Offa has been in our lives for a little over four months now, and I don’t think I’m exaggerating when I say that his presence has made us happier than we’ve been in a while. It could be the fact that we now have this other person (yes, I think of and speak to Offa as if he were human) to look after and keep alive, or the fact that we get a huge kick out of watching him play with bubbles, prop himself up on the balcony to look outside, or fall asleep on his back with all four legs in the air. Whatever it is, I love having him around, and even though his morning squalling outside the bedroom door drives me insane, it’s a very sweet feeling when he climbs into my lap to be cuddled first even before he has his breakfast, and when I can hear him running to sit by the front door when he hears me coming home.
Occasionally, we’ve thought about getting another cat, so that Offa won’t be lonely when we’re both out all day at work (or all night at a club). I still want a Scottish Fold someday, but we knew that if we really do want a second cat, we would have to get one soon, before Offa gets older and ends up being jealous or territorial. However, Scottish Folds, being rarer than British Shorthairs, are that much more difficult to come by.
Then some weeks ago, we saw another Blue Brit — the exact same breed and color as Offa, but obviously older — outside the house, and as he came onto the balcony, Offa arched and stared at him. This other cat was very tame, and rubbed against Afham’s legs and sat at his feet. And the entire time, Offa just sat inside the house, on the other side of the glass doors and looked at him silently. We didn’t know who he belonged to, or if he even belonged to anyone, because the security guards said he had been roaming the neighborhood for the past couple of days.
We didn’t see the cat again until a few days ago, when he reappeared on our balcony — this time without a collar, making us think that he might have been left behind by his owners if they had moved. He rubbed against my legs and allowed me to pet him, and I seriously considered taking him in if he really had been abandoned. Again, Offa sat in the house and gaped at him, peering through the curtains to get a better look whenever the other cat walked around the balcony.
After seeing that seemingly docile scene, I thought that it really would be nice if we took the cat in as our own, and he and Offa could become friends. I was further encouraged when the girl at the Pet Safari, where we bought him, told me that when Offa was staying there before we bought him, he was very sweet-tempered and ‘nurturing’ towards the younger kittens, and I figured that since he’s been neutered, he’s probably lost the urge to fight with other cats. So I decided that if we ever saw the older Blue Brit again, I would take him to the guards and ask if he belonged to anyone, and if not, I would take him to the vet and groomers to be checked and scrubbed up.
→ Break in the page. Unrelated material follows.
O vacancy (V_O) diffusion in B2O3 in Ia-3 (ion charge: -2, path: the easiest) was studied in ML-r²SCAN on a learned potential's paths, where its migration barrier equals 0.85 eV. Within ML-HSE06 on a learned potential's paths, interstitial Ge diffusion in ZrPtGe in F-43m (path: the easiest) is found to have a migration barrier of 1.26 eV. S vacancy (V_S) diffusion in La8Sn5S in I-4 (path: the easiest) was studied in ML-r²SCAN on a learned potential's paths, where its migration barrier equals 2.44 eV. Within ML-r²SCAN+rVV10 on a learned potential's paths, S migration by the vacancy mechanism in PbS in Fm-3m (charge: -2, path: the easiest) is found to have a migration barrier of 1.57 eV. Interstitial Sb diffusion in GaSb in F-43m (path: the easiest) was studied in ML-r²SCAN+rVV10 on a learned potential's paths, where its migration barrier equals 0.32 eV. Ga migration by the vacancy mechanism in GaTaO4 in Cmmm (charge: 3, path: the easiest) was studied in ML-r²SCAN+U on a learned potential's paths, where its migration barrier equals 1.90 eV. Within ML-HSE06 on a learned potential's paths, Si vacancy (V_Si) diffusion in Ca2BeGeSiO7 in P2_1 (ion charge: 2, path: the easiest) is found to have a migration barrier of 2.01 eV. Interstitial Se diffusion in Y2Zn2Se5 in C2/m (path: the easiest) was studied in ML-HSE06 on a learned potential's paths, where its migration barrier equals 0.60 eV. Within ML-r²SCAN on a learned potential's paths, Lu migration by the vacancy mechanism in LuY2Ga3O9 in P63cm (charge: 3, path: the easiest) is found to have a migration barrier of 2.86 eV. Within ML-r²SCAN+rVV10 on a learned potential's paths, Ir vacancy (V_Ir) diffusion in Ti6IrSe2 in P-62m (ion charge: 3, path: the easiest) is found to have a migration barrier of 2.20 eV. Cu migration by the interstitial mechanism in CaCu2Al2 in I4/mmm (path: the easiest) was studied in ML-r²SCAN on a learned potential's paths, where its migration barrier equals 0.31 eV. O vacancy (V_O) diffusion in La2O3 in Ia-3 (ion charge: -2, path: the easiest) was studied in ML-HSE06 on a learned potential's paths, where its migration barrier equals 0.73 eV. Within ML-r²SCAN+U on a learned potential's paths, Cd vacancy (V_Cd) diffusion in Cd(AsO)2(NbO4)2 in Fdd2 (ion charge: 2, path: the easiest) is found to have a migration barrier of 2.82 eV. Within ML-r²SCAN on a learned potential's paths, Cd vacancy (V_Cd) diffusion in Cd4EuO(LaO3)3 in Cm (ion charge: 2, path: the easiest) is found to have a migration barrier of 0.98 eV. N vacancy (V_N) diffusion in Ti2N3 in Pnma (path: the easiest) was studied in ML-r²SCAN on a learned potential's paths, where its migration barrier equals 1.02 eV. N vacancy (V_N) diffusion in Si2TiN in Immm (path: the easiest) was studied in ML-r²SCAN on a learned potential's paths, where its migration barrier equals 2.10 eV. O vacancy (V_O) diffusion in Ra2Ir3O9 in Im-3m (path: the easiest) was studied in ML-r²SCAN on a learned potential's paths, where its migration barrier equals 1.60 eV. Nb vacancy (V_Nb) diffusion in Nb3Si in Pm-3n (path: the easiest) was studied in ML-r²SCAN on a learned potential's paths, where its migration barrier equals 0.57 eV. O vacancy (V_O) diffusion in LaWO4 in C2/c (ion charge: -2, path: the easiest) was studied in ML-r²SCAN+U on a learned potential's paths, where its migration barrier equals 0.68 eV. Mg vacancy (V_Mg) diffusion in Mg2WH8 in I-42m (ion charge: 2, path: the easiest) was studied in ML-HSE06 on a learned potential's paths, where its migration barrier equals 0.98 eV. S migration by the vacancy mechanism in BeS in F-43m (charge: -2, path: the easiest) was studied in ML-HSE06 on a learned potential's paths, where its migration barrier equals 2.45 eV. Within ML-HSE06 on a learned potential's paths, Mg vacancy (V_Mg) diffusion in MgSiO3 in P2_1/c (ion charge: 2, path: the easiest) is found to have a migration barrier of 1.25 eV. Zn vacancy (V_Zn) diffusion in Zn(PF6)F in Imma (ion charge: 2, path: the easiest) was studied in ML-HSE06 on a learned potential's paths, where its migration barrier equals 1.07 eV. Within ML-r²SCAN on a learned potential's paths, O vacancy (V_O) diffusion in CaTiO3 in Pnma (ion charge: -2, path: the easiest) is found to have a migration barrier of 0.58 eV. S vacancy (V_S) diffusion in Sr2Bi2S5 in P-3m1 (ion charge: 1, path: the easiest) was studied in ML-HSE06 on a learned potential's paths, where its migration barrier equals 1.03 eV. Ga vacancy (V_Ga) diffusion in Ga2In in Pnma (path: the easiest) was studied in ML-r²SCAN on a learned potential's paths, where its migration barrier equals 0.25 eV. O migration by the vacancy mechanism in C14H14O4 in P-1 (charge: -2, path: the easiest) was studied in ML-r²SCAN on a learned potential's paths, where its migration barrier equals 1.05 eV. Within ML-r²SCAN on a learned potential's paths, Zn vacancy (V_Zn) diffusion in ZnTiO3 in Pnma (ion charge: 2, path: the easiest) is found to have a migration barrier of 1.46 eV. Ga migration by the vacancy mechanism in Ga3O3(AsO4) in R3m (charge: 3, path: the easiest) was studied in ML-r²SCAN on a learned potential's paths, where its migration barrier equals 0.96 eV. Within ML-r²SCAN on a learned potential's paths, Ag migration by the interstitial mechanism in Ag in Fm-3m (path: the easiest) is found to have a migration barrier of 0.04 eV. Within ML-r²SCAN on a learned potential's paths, interstitial As diffusion in Pt16As7 in I-43m (path: the easiest) is found to have a migration barrier of 0.72 eV.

Then yesterday, we saw him coming towards our house, and walking right up to our office window. Offa, being the nosy-parker, jumped up onto the office desk to look out the window as well. We opened the window in the hopes that the cat would actually jump in, but when he reached up and put his paws on the ledge, Offa did something we had never seen him do before: he hissed.
Now I have never heard a cat hiss before, but even I was a little taken aback by it. It wasn’t a very loud hiss, but it was definitely there, a soft, slow hiss. And all my dreams of having another cat in the house went out the window with that other cat.
So now we’re wondering how to ease Offa into a possible life with another cat. I told him that he is my first baby and that we would never love him any less or differently, but I still gave him a little pep talk about how he should be grateful that he has a roof over his head and that if we do take in a less fortunate cat then he must be kind.